Few ag markets managed to post gains Tuesday
Corn futures ended Tuesday in mixed fashion. The corn market edged higher Monday in reaction to good export news. Another early announcement apparently supported the nearby March future, but the deferred contracts worked lower by the end of the day. March corn settled 0.25 cent higher at $4.32/bushel Tuesday afternoon, while May was unchanged at $4.38.
Beans and meal may have felt South American pressure Tuesday. The strength of underlying demand seems to be offering persistent support for soybeans and products at this point.

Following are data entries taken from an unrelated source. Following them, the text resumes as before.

Simulation summary

crystal & space group & method & formation energy [eV/atom] \\
\hline
SrTe2 & Pa-3 & r2SCAN+rVV10 & -1.24 \\
SmSb3Se6 & P2_1/m & r2SCAN+rVV10 & -0.77 \\
Ca5Al2Si2N8 & Pbcn & r2SCAN & -1.43 \\
CaHf2Ir3 & P-3m1 & r2SCAN & -0.78 \\
CsTl4Bi2 & Cmmm & r2SCAN+rVV10 & -0.15 \\
CuGe12Si16Sb3 & P1 & r2SCAN & 0.07 \\
GdFeNi4 & Cmmm & r2SCAN & -0.27 \\
Fe3Ni3Pt2 & Fmmm & r2SCAN & -0.23 \\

| Crystal | Space group | Theory | ε″ (interband, 3 eV) | ε″ (interband, 5 eV) |
|---|---|---|---|---|
| tetragonal zirconium niobium carbide Zr<sub>4</sub>NbC<sub>5</sub> | I4/mmm | DFT (r2SCAN) | 12 | 10 |
| tetragonal lanthanum copper aluminum germanide La<sub>2</sub>Cu<sub>3</sub>AlGe<sub>4</sub> | P-4m2 | DFT (r2SCAN) | 18 | 9.8 |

DFT results

According to r²SCAN, trigonal C1 N2 O2 Y2 (No. 164) has a V/N of 13.9 Å^3/atom. According to HSE06, Ga-site Si in orthorhombic Ga1 In1 S3 (No. 36) (remark: further charges may be stable) has a (+1/0) thermodynamic transition level above the valence band edge of 2.74 eV and a (+1/0) thermodynamic transition level below the conduction band edge of 0.04 eV. At the r²SCAN level, a (201) slab of lautite (CuAsS) (Cu termination above As) shows an out-of-plane displacement of outer copper atoms (positive away from the slab centre) of -0.60 angstrom. According to r2SCAN with HSE06 band edges, O-site N in orthorhombic Mg1 O3 Zn2 (No. 44) (4d site at (0, 0.17, 0.75), at the chemical potential limit giving the lowest defect formation energy) has a ΔHf (EF = E_VBM + Eg/2) of 2.59 eV. According to r2SCAN with HSE06 band edges, a vacancy on the Sb sublattice in ullmannite-type IrSbSe (remark: further charges may be stable) has a (−1/−2) thermodynamic transition level above the valence band edge of 1.26 eV and a (−1/−2) thermodynamic transition level below the conduction band edge of 0.65 eV. According to r²SCAN, monoclinic F5 K1 Li1 Y1(010) surface (No. 14) (F termination above Li and, on the other side, F termination above K, F, F and F) has an averaged surface energy E_surf of 0.52 J m-2, a filled surface-state position with respect to the VB maximum of 0.63 eV and an azimuthally averaged mean surface stress (tensile > 0) of 0.2 N/m. At the r2SCAN with HSE06 band edges level, a vacancy on the S sublattice in tetragonal Ag3 S4 Sb1 (No. 121) (defect formation energy minimized over growth conditions) (remark: further charges may be stable) shows a ΔHf (EF = E_VBM + Eg/2) of 0.58 eV. At the r²SCAN level, the (02-21) surface of KIrF6 (R-3) (ending in F over half a plane of K and F, from the bulk band edges) shows a valence band maximum below the vacuum level of 6.95 eV. According to r2SCAN+rVV10, the (010) surface of Sr6Te3SeS2 (C2/m) (ending in Sr2TeS over Sr2TeSe) has an out-of-plane displacement of outer tellurium atoms (positive away from the slab centre) of 0.28 angstrom, an out-of-plane displacement of outer sulfur atoms (positive away from the slab centre) of -0.25 angstrom and an out-of-plane displacement of outer strontium atoms (positive away from the slab centre) of -0.17 angstrom. At the r2SCAN+rVV10 with HSE06 band edges level, Sn-site Sb in monoclinic O3 Sn1 Ti1 (No. 11) (remark: further charges may be stable) shows an unpaired electron count at charge +1 of 0.00, an unpaired electron count at charge 0 of 1 and an unpaired electron count at charge -3 of 0.00. According to r2SCAN with HSE06 band edges, N on the B site in tetragonal B1 Ca1 N3 Sr2 (No. 123) (remark: further charges may be stable) has a (0/−1) thermodynamic transition level above the valence band edge of 1.39 eV and a (0/−1) thermodynamic transition level below the conduction band edge of 0.31 eV. At the r²SCAN level, Ru migration by the interstitial mechanism in BN (zinc-blende, charge +1, unpaired electrons: 1) (remark: this method missed its lab check) shows an Em (3D) of 2.30 eV.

However, traders seemingly reacted poorly to growing pressure from the accelerating Brazilian harvest. Their likely problems in getting their crop shipped could limit the selling. Meanwhile, soyoil futures surged despite a lack of fresh news, with traders citing a technical bounce. March soybeans slid 2.25 cents to $12.855/bushel as trading ended Tuesday, whereas March soyoil jumped 0.34 cents to 37.40 cents/pound; March soymeal sank $2.3 to $428.6/ton.
Weather and export news supported the wheat markets. Traders remain concerned about freeze damage to the U.S. winter wheat crop, thereby providing background price support. Chicago futures also responded well to early news that U.S. wheat was included in the latest purchase from Egypt. The other markets didn’t fare as well. March CBOT wheat futures rallied 2.5 cents to $5.66/bushel at their Tuesday close, but March KCBT wheat futures slipped 0.5 cent to $6.22, and March MWE futures skidded 1.5 to $6.05.

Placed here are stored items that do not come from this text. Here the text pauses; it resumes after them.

Sr3BiAs (Pmmn) / r²SCAN+rVV10 (remark: without LO-TO splitting) / maximum zone-center phonon frequency (no LO-TO splitting): 166 1/cm
Pb2(BO3)Br (P321) / DFT (r2SCAN) (remark: without LO-TO splitting) / maximum zone-center phonon frequency (no LO-TO splitting): 1216 1/cm
BaLaAgTeS2 (Cmcm) / r²SCAN+rVV10 (remark: without LO-TO splitting) / maximum zone-center phonon frequency (no LO-TO splitting): 248 1/cm
Mo2C (P-3m1) / DFT (r2SCAN) (remark: without LO-TO splitting) / maximum zone-center phonon frequency (no LO-TO splitting): 600 1/cm
ScVO2(SeO3)2 (P21/c) / DFT (r2SCAN) (remark: without LO-TO splitting) / maximum zone-center phonon frequency (no LO-TO splitting): 964 1/cm
K2NaFeO3 (Cmme) / r²SCAN+U (remark: without LO-TO splitting) / maximum zone-center phonon frequency (no LO-TO splitting): 727 1/cm
double perovskite NiMnIn2O6 / r²SCAN+U (remark: without LO-TO splitting) / maximum zone-center phonon frequency (no LO-TO splitting): 643 1/cm
ordered In0.5Al0.5Se (I4/mcm) / r²SCAN+rVV10 (remark: without LO-TO splitting) / maximum zone-center phonon frequency (no LO-TO splitting): 440 1/cm
CaLaO2(O2) (Cm) / DFT (r2SCAN) (remark: without LO-TO splitting) / maximum zone-center phonon frequency (no LO-TO splitting): 1137 1/cm
Rb2V3O8 (P4bm) / r²SCAN+U (remark: without LO-TO splitting) / maximum zone-center phonon frequency (no LO-TO splitting): 1012 1/cm
CaMo2O7 (P21) / DFT (r2SCAN) (remark: without LO-TO splitting) / maximum zone-center phonon frequency (no LO-TO splitting): 1006 1/cm
C5H4O4 (Cmcm) / r²SCAN+rVV10 (remark: without LO-TO splitting) / maximum zone-center phonon frequency (no LO-TO splitting): 3240 1/cm
CsCl-type ScPd / DFT (r2SCAN) (remark: without LO-TO splitting) / maximum zone-center phonon frequency (no LO-TO splitting): 161 1/cm
PtN2Se2 (C2/m) / r²SCAN+rVV10 (remark: without LO-TO splitting) / maximum zone-center phonon frequency (no LO-TO splitting): 2396 1/cm
Sr5Al2F16 (Ccce) / DFT (r2SCAN) (remark: has imaginary modes; without LO-TO splitting) / maximum zone-center phonon frequency (no LO-TO splitting): 674 1/cm
Ba(SCN)Cl·H2O (Pnma) / r²SCAN+rVV10 (remark: without LO-TO splitting) / maximum zone-center phonon frequency (no LO-TO splitting): 3640 1/cm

Cattle futures turned lower Tuesday. The cattle market tried to stabilize in the wake of its huge mid-January rally and subsequent setback. Traders apparently suspected the early-week wholesale bounce won’t last long, thereby seemingly boding ill for this week’s cash trade. February cattle futures tumbled 0.60 cents to 142.55 cents/pound in late Tuesday trading, while the April contract sagged 0.20 cents to 140.35. Meanwhile, March feeder cattle fell 0.42 cents to 168.37 cents/pound, and May slid 0.30 to 169.52.

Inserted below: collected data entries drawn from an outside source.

| compound | symmetry | case | theory | remark | result |
|---|---|---|---|---|---|
| monoclinic HfO2 | P21/c | interstitial Al, in the growth that favours it most, with chemical potentials relative to the elements of -0.35 eV for Al | r2SCAN with HSE06 band edges | a lower state may be missing; an unsure finite-size correction; not checked against measurements | defect formation energy at the valence band maximum (q = +3) -8.56 eV; formation energy ΔEf with the Fermi level at the center of the bandgap -0.03 eV |
| hexagonal La2O3 | P-3m1 | Hf on La's site, in the growth that favours it most, with chemical potentials relative to the elements of -0.01 eV for Hf and -0.23 eV for La | r2SCAN with HSE06 band edges | not checked against measurements | defect formation energy at the valence band maximum (q = +1) -3.06 eV; formation energy ΔEf with the Fermi level at the center of the bandgap -0.42 eV |
| α-GeTe | R3m | Zr(Ge) center, chemical potentials referenced to the elemental phases | HSE06 | not converged with the cell's size; a hybrid suits this metal reservoir poorly; not checked against measurements | defect formation energy at the valence band maximum (q = +1) -1.29 eV |
| 2H-WSe2 | P6_3/mmc | Co(W) center, under the most favourable growth conditions for the dopant, Δμ_Co = -0.26 eV and Δμ_W = -0.95 eV relative to the elemental phases | r2SCAN+rVV10 with HSE06 band edges | not checked against measurements | defect formation energy at the valence band maximum (q = +1) 2.32 eV; defect formation energy at the valence band maximum (q = 0) 2.44 eV; defect formation energy at the valence band maximum (q = -1) 3.23 eV; defect formation energy at the valence band maximum (q = -2) 4.31 eV; defect formation energy at the valence band maximum (q = -3) 6.22 eV; formation energy ΔEf with the Fermi level at the center of the bandgap 2.44 eV |
| polar orthorhombic ZrO2 | - | Ni(Zr) center, under the most favourable growth conditions for the dopant, Δμ_Ni = -1.31 eV and Δμ_Zr = -8.99 eV relative to the elemental phases | r2SCAN with HSE06 band edges | not checked against measurements | defect formation energy at the valence band maximum (q = +2) 0.68 eV; defect formation energy at the valence band maximum (q = +1) 1.75 eV; defect formation energy at the valence band maximum (q = 0) 2.82 eV; defect formation energy at the valence band maximum (q = -1) 4.26 eV; defect formation energy at the valence band maximum (q = -2) 6.11 eV; defect formation energy at the valence band maximum (q = -3) 10.99 eV |
| rutile TiO2 | - | F(i) center, optimal growth conditions for doping, F at -2.72 eV on a chemical-potential scale where the pure element is 0 | r2SCAN with HSE06 band edges | a lower state may be missing; not checked against measurements | defect formation energy at the valence band maximum (q = -1) 4.68 eV |
| ordered PbZr0.5Ti0.5O3 | R3m | Cu(Pb) center, at the 3a Wyckoff position, CN = 9 (O), d_avg = 2.77 Å, growth conditions most favourable for incorporation, Δμ(Cu) = -0.47 eV, Δμ(Pb) = -1.39 eV, zero = pure element | r2SCAN with HSE06 band edges | a lower state may be missing; not checked against measurements | defect formation energy at the valence band maximum (q = -3) 10.51 eV |
| ordered Sc0.125Al0.875N | Cm | Be(Al) center, ordered alloy, lattice site 2a, coordination shell N ×4 at avg. 1.91 Å, best-case growth for forming this defect, Δμ(Be) = -1.33 eV, Δμ(Al) = -2.23 eV w.r.t. the pure elements | r2SCAN with HSE06 band edges | the host itself is unstable; the chemical potentials are unsure; not checked against measurements | defect formation energy at the valence band maximum (q = +1) 1.81 eV; defect formation energy at the valence band maximum (q = -1) 3.82 eV; formation energy ΔEf with the Fermi level at the center of the bandgap 1.15 eV |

Cash hog and pork weakness are still weighing on hog futures. Premium hog futures show traders expect a significant seasonal rally across the hog and pork complex during the days and weeks ahead. However, those markets have been quite mixed lately, as was the case again this morning. Thus, Tuesday’s sizeable losses weren’t terribly surprising. February hogs sank 0.30 cents to 85.27 cents/pound when the pit session ended, but June added 0.42 to 102.75.